Liverpool Airport’s nasty little queue charge

David Whitley September 7, 2009 6

Liverpool John Lennon Airport’s money-making scheme

Last Thursday, I flew to Madrid from Liverpool Airport. Yes, I know the official name is Liverpool John Lennon Airport, but I suspect the peace-loving Beatle wouldn’t really want to be associated with something that causes so much pain, anger and aggravation.

Whilst there, I encountered one of the most extraordinarily nasty money-making schemes I have ever witnessed within the travel industry.


Easyjet check-in queue

First up, a little credit where credit is due. The queues for check-in (I was flying with Easyjet) were short and painless. This is possibly because I arrived two-and-a-half hours before the flight, but I’m prepared to accept that levels of staffing and training are perfectly adequate in this part of the airport.


Enormous security queue

Alas, from then on, it all went wrong. The queue to get through security was snaking around the building. We were stood in it for at least an hour and fifteen minutes, getting increasingly angry, and worried about missing our flight.

The really nerve-wracking aspect of the queue was that no-one quite knew how long it was. It snaked around corners and down stairs – for all we knew it could have been a four or five hour wait.


Fast Lane ticket machines

So amidst this atmosphere of fear and frustration, Liverpool Airport’s clever little scheme comes into its own. The long and winding queue is flanked by a legion of ticket machines, which offer the chance to join the special ‘Fast Lane’ for a “summer special” price of just £2.


Fast Lane psychology

What a brilliant plan; make the security queue so appallingly bad that people are frightened and angry enough to pay good money in order to jump it. And as more people jump it, those in the queue begin to fear that the Fast Laners are going straight to the front, thus making the normal queue even longer. So they feel forced to buy one as well.
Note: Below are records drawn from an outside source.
Computed values

Q: What does r2SCAN give for interstitial O in amorphous In-Ga-Zn oxide (In:Ga:Zn = 1:4:1) (at a site where it rests at charge 0 as a peroxide ion, with O bonded to Ga at 1.92 Å, Ga at 1.95 Å, and O bonded to Ga at 2.03 Å, Zn at 2.06 Å, Fermi level at the conduction band minimum, against ½O2) (remark: a learned potential made the glass; not checked against measurements, and a related check on crystals missed; a single hole may be bound too weakly; one site in one model)?
A: The formation energy (charge -1) is -0.04 eV.

Q: What does RPBE//r²SCAN+rVV10 give for the reaction Sc* + F* + HI(g) → ScI* + HF(g) at a top Sc atom (originally bonded to 5 F) on fivefold site on the (100) surface of ScF3 (1.62 nm² cell) (remark: not checked against measurements)?
A: The reaction energy of the ligand's uptake is 0.36 eV.

Q: What does PBEsol ΔSCF on r²SCAN+rVV10 geometries give for a Co atom (bonded to 3 C and N, and to 2 Al and Ru of the surface) of intact adsorbed Co(CO)3(NO) on pristine RuAl (110) facet (coverage 1.00 per nm²) (remark: not checked against measurements; at best metastable, as a reacted form is lower; less sure for a transition metal in a compound)?
A: The core-level Co 2p3/2 binding-energy shift (relative to Co bonded to N and 3 C in gaseous Co(CO)3(NO), after adding the adsorbate-free surface's work function) is -3.85 eV.

Task: estimate the ωB97M-V/SMD//B3LYP-D4 result for the cleavage of the Si–O bond in the Zr silicate model cluster Si(OH)3-OZr(OH)3 by aqueous HF in the presence of H3O⁺ (3 further explicit waters, etchant at 1 mol/L, its parts already together, associative path) (remark: this method missed its lab check; the metal has fewer neighbors than in many solids, so may react far more easily than its film; the metal may hold too few waters; forms with a further bridge, which can be much lower, were left out).
Answer: Gibbs energy barrier at 25 °C (largest rise from the reactants or any minimum reached first) 48.4 kJ/mol and log10 of the Eyring rate per bond in s⁻¹ (25 °C, 1 mol/L of preassociated etchant) 4.3

Task: estimate the LAK on r²SCAN geometries result for an In atom (bonded to 6 O; to 5 O without the defect; 3.05 Å from the defect) at an O vacancy holding one H (charge -1; as H on metal; the missing O was bonded to 3 In and 1 Zn; nearest metals In at 1.7 Å, Zn at 2.0 Å, Zn at 2.2 Å, Zn at 2.7 Å and Zn at 3.0 Å) in amorphous ternary oxide containing indium and zinc in a mole ratio of 1 to 3 (remark: such values missed their lab check, which had only other elements; a learned potential made the glass; it may ionize in a larger cell; metals trap two of the electrons, and in HSE06 such forms are almost never as stable as charge +1).
Answer: quadrupole coupling C_Q of ¹¹⁵In 269 MHz

Task: estimate the harmonic transition-state theory on r²SCAN+rVV10//rev-vdW-DF2 result for the reaction RhCl(CO)* → RhCl* + CO* on Rh(111) precovered with 6.0 CO per nm² (1.01 nm² cell) (remark: the same calculation in rev-vdW-DF2 missed its lab check on clean surfaces' barriers; only an estimate, as no saddle converged; the slab's lower magnetic state isn't used; may be too fast, as any rise to the separated fragments isn't counted).
Answer: log10 of the forward rate constant in s⁻¹ (200 °C) 4.5, log10 of the forward rate constant in s⁻¹ (300 °C) 6.0 and log10 of the forward rate constant in s⁻¹ (400 °C) 7.1

Task: estimate the RPBE//r²SCAN+rVV10 result for the reaction SiH4(g) + Cl* → H* + SiH3Cl(g) (exchange with a surface group; the two bonds swap partners) at a surface Ge atom next to Ge on Cl-covered Si(001)-2×1 (2.36 nm² cell) (remark: not checked against measurements; a higher saddle may lie on the way; includes a rearrangement after desorption; other bonds change too; the saddle covers only a later part of the step).
Answer: overall barrier (largest rise from any state to a later one, desorption included) 2.07 eV

Q: What does HSE06 give for an N dangling bond (backed by two Si) near the interface of Si3N4 on the polar faces of Al0.25Ga0.75N (3.4 Å into the amorphous Si3N4 from interface 2, the N face, (000-1), of Al0.25Ga0.75N against Si3N4, Fermi level at the VBM of Al0.25Ga0.75N, against H2 molecules) (remark: one site in one model; not checked against measurements)?
A: The formation energy from the H-passivated site (charge 0) is 2.15 eV and the formation energy from the H-passivated site (charge -1) is 4.11 eV.

Q: What does optB88-vdW//rev-vdW-DF2 give for the reaction Ru(tmm)(CO)3(g) + 4 HCOOH(g) → Ru(s) + 11 CO(g) + 7 H2(g) (tmm: trimethylenemethane) (remark: this method missed its lab check, putting depositions too far uphill)?
A: The electronic reaction energy is 11.39 eV, the reaction free energy with each gas at 1 bar (200 °C) is 0.83 eV, the reaction free energy with each gas at 1 bar (300 °C) is -0.97 eV and the reaction free energy with each gas at 1 bar (400 °C) is -2.77 eV.

Q: What does r2SCAN give for an O atom (bonded to 1 In, 1 Ga and 2 Zn; 3.68 Å from the defect) at interstitial H (charge +1; as a hydroxyl; nearest metals Zn at 2.5 Å, Zn at 2.5 Å, In at 2.6 Å, In at 2.8 Å and In at 3.1 Å) in amorphous InGaZnO4 (remark: not checked against measurements; a learned potential made the glass; includes a lasting rearrangement of the glass; without the cell's charged background, about 0.2 eV higher per unit of positive charge; with the core hole its sign may differ)?
A: The initial-state O 1s binding-energy shift (relative to its element's mean in the defect-free film) is 0.22 eV and the initial-state O 1s binding-energy shift (relative to the same atom without the defect) is 0.13 eV.

Task: estimate the r2SCAN result for a Zn atom (bonded to 4 O at 1.95 to 2.06 Å) in a-InGaZnO (In:Ga:Zn = 2:1:1) (defect-free, quenched sample 3) (remark: such values missed their lab check; a learned potential made the glass).
Answer: quadrupole coupling C_Q of ⁶⁷Zn -19.6 MHz and field-gradient asymmetry η 0.86

Task: estimate the r2SCAN result for polar orthorhombic (Pca21) ZrO2 with Y on 6.25% of the cation sites and compensating vacancies on 1.56% of the O sites (stress-free, one quasi-random Zr30Y2O63 cell, lowest unconstrained path found for polarization reversal in 32 formula units) (remark: not checked against measurements).
Answer: switching barrier 27.8 meV per formula unit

Too many flights; not enough security staff

And then, when it gets to the point where everyone can finally see the end of the queue, they realise it’s just a separate queue that’s not really all that much faster anyway; it’s simply a case of splitting the payers and non-payers into two.
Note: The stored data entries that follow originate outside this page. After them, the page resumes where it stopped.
Calculated properties

| compound | symmetry | method | result |
|---|---|---|---|
| tetragonal Bi2In9Zn | P4/mmm | DFT-r2SCAN | states at the Fermi level per eV per atom of its element (Zn 3d) 0.008; states at the Fermi level per eV per atom of its element (In 5s) 0.13; states at the Fermi level per eV per atom of its element (In 5p) 0.29; states at the Fermi level per eV per atom of its element (Bi 6s) 0.034; states at the Fermi level per eV per atom of its element (Bi 6p) 0.62 |
| tetragonal AgGa2Te4 | P-42m | r²SCAN+rVV10 | states at the Fermi level per eV per atom of its element (Ag 4d) 0.19; states at the Fermi level per eV per atom of its element (Ga 4s) 0.007; states at the Fermi level per eV per atom of its element (Ga 4p) 0.035; states at the Fermi level per eV per atom of its element (Te 5s) 0.008; states at the Fermi level per eV per atom of its element (Te 5p) 0.66 |
| orthorhombic BiLa4Se3 | Pmmm | r²SCAN+rVV10 | states at the Fermi level per eV per atom of its element (La 5d) 0.79; states at the Fermi level per eV per atom of its element (La 4f) 0.19; states at the Fermi level per eV per atom of its element (Bi 6s) 0.004; states at the Fermi level per eV per atom of its element (Bi 6p) 0.12; states at the Fermi level per eV per atom of its element (Se 4p) 0.058 |
| Nb2CrRh9 | P4/mmm | DFT-r2SCAN | states at the Fermi level per eV per atom of its element (Nb 4d) 0.38; states at the Fermi level per eV per atom of its element (Cr 3d) 1.16; states at the Fermi level per eV per atom of its element (Rh 4d) 0.61 |
| BaCu2Sb2 | P4/nmm | DFT-r2SCAN | states at the Fermi level per eV per atom of its element (Ba 5d) 0.17; states at the Fermi level per eV per atom of its element (Cu 3d) 0.15; states at the Fermi level per eV per atom of its element (Sb 5s) 0.032; states at the Fermi level per eV per atom of its element (Sb 5p) 0.47 |
| Sr2CoO4 | C2/m | r²SCAN+U | states at the Fermi level per eV per atom of its element (Sr 4d) 0.004; states at the Fermi level per eV per atom of its element (Co 3d) 0.070; states at the Fermi level per eV per atom of its element (O 2p) 0.060 |
| monoclinic Ba2CeK3O6 | C2/m | DFT-r2SCAN | states at the Fermi level per eV per atom of its element (Ba 5d) 0.074; states at the Fermi level per eV per atom of its element (Ce 5d) 0.028; states at the Fermi level per eV per atom of its element (Ce 4f) 0.45; states at the Fermi level per eV per atom of its element (O 2p) 1.55 |
| orthorhombic AgAuN2Zr4 | Amm2 | DFT-r2SCAN | states at the Fermi level per eV per atom of its element (Zr 4d) 0.42; states at the Fermi level per eV per atom of its element (Ag 4d) 0.034; states at the Fermi level per eV per atom of its element (Au 5d) 0.050; states at the Fermi level per eV per atom of its element (N 2p) 0.050 |
| tetragonal InNi5Si | P4/mmm | DFT-r2SCAN | states at the Fermi level per eV per atom of its element (Ni 3d) 0.80; states at the Fermi level per eV per atom of its element (In 5s) 0.096; states at the Fermi level per eV per atom of its element (In 5p) 0.13; states at the Fermi level per eV per atom of its element (Si 3p) 0.31 |
| Rh2AuZn3 | Cmmm | DFT-r2SCAN | states at the Fermi level per eV per atom of its element (Rh 4d) 0.27; states at the Fermi level per eV per atom of its element (Au 5d) 0.022; states at the Fermi level per eV per atom of its element (Zn 3d) 0.008 |
| orthorhombic AgBPt2 | Cmcm | DFT-r2SCAN | states at the Fermi level per eV per atom of its element (Pt 5d) 0.17; states at the Fermi level per eV per atom of its element (Ag 4d) 0.050; states at the Fermi level per eV per atom of its element (B 2p) 0.18 |
| hexagonal AsLaNi | P63/mmc | DFT-r2SCAN | states at the Fermi level per eV per atom of its element (La 5d) 0.43; states at the Fermi level per eV per atom of its element (La 4f) 0.041; states at the Fermi level per eV per atom of its element (Ni 3d) 0.23; states at the Fermi level per eV per atom of its element (As 4s) 0.003; states at the Fermi level per eV per atom of its element (As 4p) 0.13 |
| monoclinic NiS2Se3Y6 | C2/m | DFT-r2SCAN | states at the Fermi level per eV per atom of its element (Y 4d) 0.43; states at the Fermi level per eV per atom of its element (Ni 3d) 0.16; states at the Fermi level per eV per atom of its element (Se 4p) 0.064; states at the Fermi level per eV per atom of its element (S 3p) 0.036 |
| hexagonal Ir3Rh3V2 | P-6m2 | DFT-r2SCAN | states at the Fermi level per eV per atom of its element (V 3d) 0.35; states at the Fermi level per eV per atom of its element (Rh 4d) 0.44; states at the Fermi level per eV per atom of its element (Ir 5d) 0.36 |
| tetragonal PdSb2Tb | P4/nmm | DFT-r2SCAN | states at the Fermi level per eV per atom of its element (Tb 5d) 0.58; states at the Fermi level per eV per atom of its element (Pd 4d) 0.43; states at the Fermi level per eV per atom of its element (Sb 5s) 0.033; states at the Fermi level per eV per atom of its element (Sb 5p) 0.51 |
| orthorhombic Pd6Y5 | Cmmm | DFT-r2SCAN | states at the Fermi level per eV per atom of its element (Y 4d) 0.76; states at the Fermi level per eV per atom of its element (Pd 4d) 0.16 |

At the end of the line, the poor passengers are reduced to shouting and screaming at the one poor chap checking boarding passes. He protests, fairly convincingly, that it’s not his fault. There are simply too many ‘extra’ flights, and not enough security staff.


Appalling core service

It’s hard to believe this is sheer incompetence. Surely Liverpool Airport’s management knows that they’ve got a massive understaffing and queuing problem. Therefore, the only possible conclusion is that this is an act of greedy bastardry on an epic scale. Essentially, they’ve made their core service so atrociously poor that people feel forced to pay extra in order to make a futile attempt to sneak around it.


Further ideas for revenue generation

Well I have a few more ideas for Liverpool Airport to swell their coffers. Expect them implemented by the end of the month if the Fast Lane scheme is anything to go by.


  1. Don’t clean nine out of ten toilet cubicles, leaving them smeared with excrement and stinking like the elephant enclosure at Chester Zoo. Charge a special bargain rate of £2 to use the only remaining clean one.
  2. Replace the security scanners with shredders and flaming hoops. Passengers can then pay a megadeal price of £2 to not to jump through fire and have their bags lacerated.
  3. Adapt an old Scouse tradition: fill the car parks with spotty, unwashed youths who charge £2 “to watch your car, mister” rather than scratch the paintwork, smash the windows and steal the stereos.


Another alternative

Or, and here’s a radical idea, how about employing sufficient security staff so that queues are dramatically shortened? Who knows, passengers may then have time to spend money in the shops and restaurants. They may even decide that they wish to use the airport again, rather than go out of their way to avoid it.